The Confessions of an Extrovert

I’m an extrovert. Anyone that’s know me for any length of time knows that about me. I love to talk, to laugh, to make sure that everyone feels connected and a part.

I love to work a room. Some folks pick at me for “brown nosing” or “politicking” but I really do love to shake hands, tell stories, and meet folks. As an extrovert, that energizes me and empowers me.

But you know what?  I’m jealous of introverts sometimes.

I know a lot of people. And a lot of people know me.  I’m good with that.  But, from what I hear of my introvert friends, they don’t have a lot of friends, they have a few very close friends. Dear friends that they know that are there, through thick and thin.

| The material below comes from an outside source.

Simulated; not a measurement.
{"formula": "SnBiSb2", "space_group": "R-3m", "property": "plasma frequency and Fermi velocity", "method": {"name": "r²SCAN+rVV10", "program": "The DFT code and BoltzTraP2 26.3.1", "known_error": "In our tests on 28 metals, its plasma frequencies missed the measured ones by 13% in the median and were mostly too high, most of all in the magnets Fe and FeSn, at 1.7 and 2.6 times the measured."}, "notes": ["BoltzTraP2 interpolated the bands from 3818 irreducible k-points. The sums over the Fermi surface are at 300 K, without spin–orbit coupling. The plasma frequency is Drude's, unscreened. All electrons are taken to have one mean free path λ, which isn't calculated. Correlations that make electrons heavier are left out."], "values": {"plasma_frequency_eV": 8.41, "rms_fermi_velocity_1e5_m_per_s": 13.3, "resistivity_times_mean_free_path_1e-16_ohm_m2": 9.64, "lowest_plasma_frequency_eV": 8.27, "highest_plasma_frequency_eV": 8.67, "resistivity_times_mean_free_path_along_best_axis_1e-16_ohm_m2": 9.15, "resistivity_times_mean_free_path_along_worst_axis_1e-16_ohm_m2": 9.9}, "structure": {"cell": {"a": 4.387, "c": 21.551}, "sites": [["Sn", "3a", 0, 0, 0], ["Bi", "3b", 0, 0, 0.5], ["Sb", "6c", 0, 0, 0.2538]], "relaxed_in": "r²SCAN+rVV10", "starting_structure": "a calculated one from the Alexandria database"}, "ground_state": {"method": "r²SCAN+rVV10", "program": "dft", "energy_above_hull_meV_per_atom": 33, "magnetic_order": "none"}, "notes_on_the_results": {"notes": ["The plasma frequency is 8.27 eV in the ab plane and 8.67 along c, with a root mean square of 8.41. On their own k-mesh, these sums have 0.46 states per eV and atom at the Fermi level.", "The resistivity times λ is 9.90 × 10⁻¹⁶ Ω m² in the ab plane and 9.15 along c, with a harmonic mean of 9.64."]}, "run_times": {"this_property": ["r²SCAN+rVV10 single point with band energies, 2 runs (4 atoms, 392 k-points): 11 s (bands at 88 k-points) and 18 s (bands at 169 k-points) on 4 vCPUs.", "r²SCAN+rVV10 single point with band energies, 8 runs (4 atoms, 392 k-points): from 7 s (bands at 320 k-points) to 17 s (bands at 1,909 k-points) on 16 vCPUs (AMD EPYC), summing to 89 s.", "BoltzTraP2, band interpolation and Boltzmann transport, 4 runs (4 atoms, 4 bands): from 10 s (88 irreducible k-points) to 17 s (1,248 irreducible k-points) on 4 vCPUs (AMD EPYC), summing to 48 s.", "BoltzTraP2, band interpolation and Boltzmann transport (4 atoms, 4 bands, 3,818 irreducible k-points): 74 s on 32 vCPUs (AMD EPYC).", "Together these used 68 vCPU-minutes."]}}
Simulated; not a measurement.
{"title": "Electromigration barriers: the Si vacancy on NiSi(101)", "crystal": {"formula": "NiSi", "structure": "MnP type", "space group": "Pnma (62)", "r²SCAN conventional cell's edges in Å, and its angles": [5.111, 3.344, 5.57, 90.0, 90.0, 90.0]}, "face": "A bare cut whose top atoms have shifted to the lowest form that was found within its own cell, 0.12 J/m² under the relaxed ideal cut in r²SCAN. The learned potentials PET-MAD and PET-OMat proposed such forms, and DFT relaxed their lowest few. Such a form can have a whole layer shifted, or two atoms exchanged. There was no search for a wider reconstruction or for segregation. It has Si outermost. The face was chosen before that search, among relaxed ideal cuts. Of this plane's 4 cuts this was the lowest in r²SCAN, at the exact composition. Those cuts are all between whole layers. A face with only part of its top layer wasn't among them, and can be lower.", "method": "Plane-wave PAW DFT, in a periodic slab of 80 atoms, 8.1 Å thick, with its lowest layers held, about 15 Å of vacuum and a dipole correction, at the perfect crystal's lattice at 0 K, with no spin–orbit coupling or zero-point energy. The learned potential PET-MAD proposed the starting structures, and gives none of the values. Structures and vibrations are r²SCAN's, without spin, with 0.25 eV of Gaussian smearing and k-points about 0.23 Å⁻¹ apart. Energies are single points on an interpolated mesh that is twice as fine, extrapolated from 0.15 eV of smearing to none, each with a search for lower electronic and magnetic states at 0.31 Å⁻¹. PBEsol and RPBE take those structures, scaled to their own volumes of the crystal. The smooth cutoff's middle is 480 eV in r²SCAN and 360 eV in the others.", "lab_check": "This method missed its lab check. The main method differed from 11 measured barriers of a metal's own adatom, on faces of Al, Cu, Ir, Rh and W, by 22% on average (9 too high), and gave no value for 1 more. Our limit for passing is 20%. Vacancies, formation energies and compounds' faces are unchecked.", "our_tests": "In r²SCAN, on pure metals, wider and thicker slabs moved 7 barriers by 7% on average (0.23 eV at most), and their activation energies by 3% (0.15 eV). Denser k-points moved both by under 1% on average, and δD's prefactor by up to twofold. Compounds' faces weren't tested so. A further search from another seed, which also allowed wider forms, found a form or route over 0.03 eV lower, or a new direction, for 19 of 421 defects on faces (5%). Those were redone, or say so.", "about": "As this defect travels it carries 1 Si atom the other way. A migration barrier is the highest saddle of the lowest route found on which the defect advances without end, over the lowest form that has the same atoms, which needn't lie on that route. How much it carries depends on its number too, so the activation energy adds its formation energy, with atoms taken from or given to the bulk. That is an effective energy at 300 °C, with the chemical potentials that the bulk's single defects set at the exact composition. δD is its number per area in equilibrium, with its vibrations' entropy, times its diffusion coefficient and an atom's volume, on a terrace with no steps or thermal expansion. Neither δD nor the activation energy is given where it forms for under 0.15 eV, since the face would then not stay in this form. Rates are from classical harmonic transition-state theory, with the forms in equilibrium with each other, and are poor for barriers under about 0.15 eV. All methods use r²SCAN's vibrations of all the free atoms. Diffusion is that of a walk on the listed hops, with the limiting hop's prefactor for the minor ones. Its count of parallel paths can be threefold off. The temperatures stand for a working chip, an accelerated test and the hottest step in making its wiring, at zero pressure. The current's force isn't calculated here. Lengths are in Å, volumes in Å³, charges in e and moments in μB. Bader charges are rough, and are left out where the program found their basins unstable.", "search": {"about": "The potential tried hops of near atoms of either element into an empty site, and of two in a chain where one alone fell back. The defect had to stay within about 5 Å across, with at most three further misplaced atoms or empty sites, and no deeper than 1.6 Å. It sought no saddle over 7 eV. r²SCAN screened the likely hops by single points, and refined the lowest routes by climbing-image elastic bands.", "on the potential": {"forms": 17, "elastic bands": 100}, "in r²SCAN": {"single points": 30, "relaxations": 6, "elastic bands": 7}}, "effective formation energy of its lowest form, eV": {"r²SCAN": 0.64, "PBEsol": 0.69, "RPBE": 0.5, "spread": "0.19 eV, or 32% of their mean size"}, "supercell": [[6.6881, -7.5596, 0.0], [6.6881, 7.5596, 0.0], [0.0, 0.0, 23.0]], "top layers of the clean face, in r²SCAN": {"Si": {"mean Bader charge": 0.35}, "Ni": {"mean Bader charge": -0.43}}, "forms, with energies over each method's lowest": [{"form": 1, "energy, eV": {"r²SCAN": 0.0, "PBEsol": 0.0, "RPBE": 0.0}, "in r²SCAN": {"parts": [{"part": "Si vacancy", "site's depth under the top": 0.0, "neighbours": {"Si": "1 at 2.19", "Ni": "1 at 2.24, 2 at 2.59, 2 at 2.71"}, "neighbours in the perfect cell": {"Ni": "1 at 2.26, 2 at 2.39, 2 at 2.66", "Si": "1 at 2.45"}, "neighbours' mean Bader charges": {"Si": 0.51, "Ni": -0.37}}], "structure": {"elements, in order": "Si16Ni16Si23Ni24", "positions": [[9.1962, -0.3729, 6.7134], [9.1962, -3.4689, 7.3408], [7.5241, -5.3883, 8.06], [7.5241, -0.9247, 8.6874], [12.5402, -0.3729, 6.7134], [5.8521, 4.0907, 7.3408], [4.1801, 2.1713, 8.06], [10.8682, -0.9247, 8.6874], [2.508, -0.3729, 6.7134], [9.1962, 4.0907, 7.3408], [7.5241, 2.1713, 8.06], [0.836, -0.9247, 8.6874], [5.8521, -0.3729, 6.7134], [5.8521, -3.4689, 7.3408], [10.8682, 2.1713, 8.06], [4.1801, -0.9247, 8.6874], [2.508, 1.8808, 6.5], [7.5241, -1.9521, 6.5578], [2.508, 0.6545, 8.843], [7.5241, -3.1784, 8.9008], [5.8521, 1.8808, 6.5], [10.8682, -1.9521, 6.5578], [5.8521, 0.6545, 8.843], [4.1801, 4.3812, 8.9008], [9.1962, 1.8808, 6.5], [7.5241, 5.6075, 6.5578], [9.1962, 0.6545, 8.843], [7.5241, 4.3812, 8.9008], [5.8521, -5.6788, 6.5], [4.1801, -1.9521, 6.5578], [12.5402, 0.6545, 8.843], [4.1801, -3.1784, 8.9008], [9.1787, -3.842, 10.5012], [2.5108, 0.6454, 11.1418], [7.5241, -1.3721, 11.879], [7.5245, -4.3216, 12.6128], [2.5479, 0.2277, 14.1882], [5.8617, 3.7394, 10.453], [5.8936, 0.5877, 11.0932], [10.8658, -1.2753, 11.8296], [4.2459, 3.1125, 12.3239], [5.8998, 0.2831, 14.2721], [4.1928, 4.1453, 14.5299], [9.1864, 3.7398, 10.453], [9.1547, 0.5876, 11.0928], [7.5237, 6.3089, 11.88], [7.524, 3.1417, 12.3728], [9.1486, 0.2833, 14.2729], [7.5239, 4.1243, 14.6327], [5.8695, -3.8422, 10.5012], [12.5375, 0.6457, 11.1421], [4.1826, -1.2758, 11.8296], [4.1136, -4.4463, 12.3242], [12.4995, 0.2293, 14.1874], [4.1676, -3.4144, 14.5308], [9.1897, -1.5973, 10.2687], [7.5243, -5.4108, 10.3556], [9.2828, -2.8437, 12.6235], [0.8365, 0.9665, 12.7218], [2.671, 2.4805, 13.8359], [7.5239, -1.2468, 14.0508], [5.8708, 5.9973, 10.2938], [4.1894, 2.1179, 10.2963], [5.8501, 4.7505, 12.6269], [4.263, 0.8909, 12.642], [5.8553, 2.5588, 13.936], [10.8054, -1.2433, 14.0366], [2.4892, -1.5621, 10.2938], [7.5243, 2.1378, 10.2951], [2.5092, -2.8085, 12.6268], [7.5246, 0.9274, 12.6526], [9.1925, 2.5593, 13.9364], [7.5225, 6.3223, 14.0707], [5.8586, -1.5975, 10.2686], [10.8584, 2.1182, 10.2964], [5.7661, -2.8438, 12.6234], [10.7843, 0.8916, 12.6418], [5.6893, -5.0785, 13.8352], [4.2437, -1.2435, 14.0366]]}}}, {"form": 2, "energy, eV": {"r²SCAN": 0.12, "PBEsol": 0.15, "RPBE": 0.16}, "in r²SCAN": {"parts": [{"part": "Si vacancy", "site's depth under the top": 0.0}], "other atoms far off any site, with that distance": [["Si", 1.72]]}}, {"form": 3, "energy, eV": {"r²SCAN": 0.25, "PBEsol": 0.21, "RPBE": 0.22}, "in r²SCAN": {"parts": [{"part": "Si vacancy", "site's depth under the top": 0.0}], "other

And, you know what?  I’m jealous of that.  Part of it is being a preacher, no one is really friends with the preacher.  At Asbury, I’m lucky, I have some good friends, but even there, I’m pretty sure they don’t want me around all the time.

And at Annual Conference, I look around, slap a lot back, shake a lot of hands, have a lot of friends, but in the end, I ate lunch by myself today.

Mind you, I’m not complaining.  I’m not upset.  I’m just observing my life. And, frankly, it’s always been like that, except for a few years in college.

Now, a good bit of it is my fault.  I don’t make enough effort.  I don’t put in the time. I get too busy.  I am always moving, going, doing, and not spending that quality time with people. And maybe as an only child, I never learned that skill.

I don’t know. It’s just odd.

So, anyway, I love my life. I love my family.  I LOVE my wife (who is my best friend).  And I love my calling. And I love my friends.  And I love my personality. I think it makes me a more effective pastor and leader.

But, I will confess. There are times when I’m jealous of my introvert friends.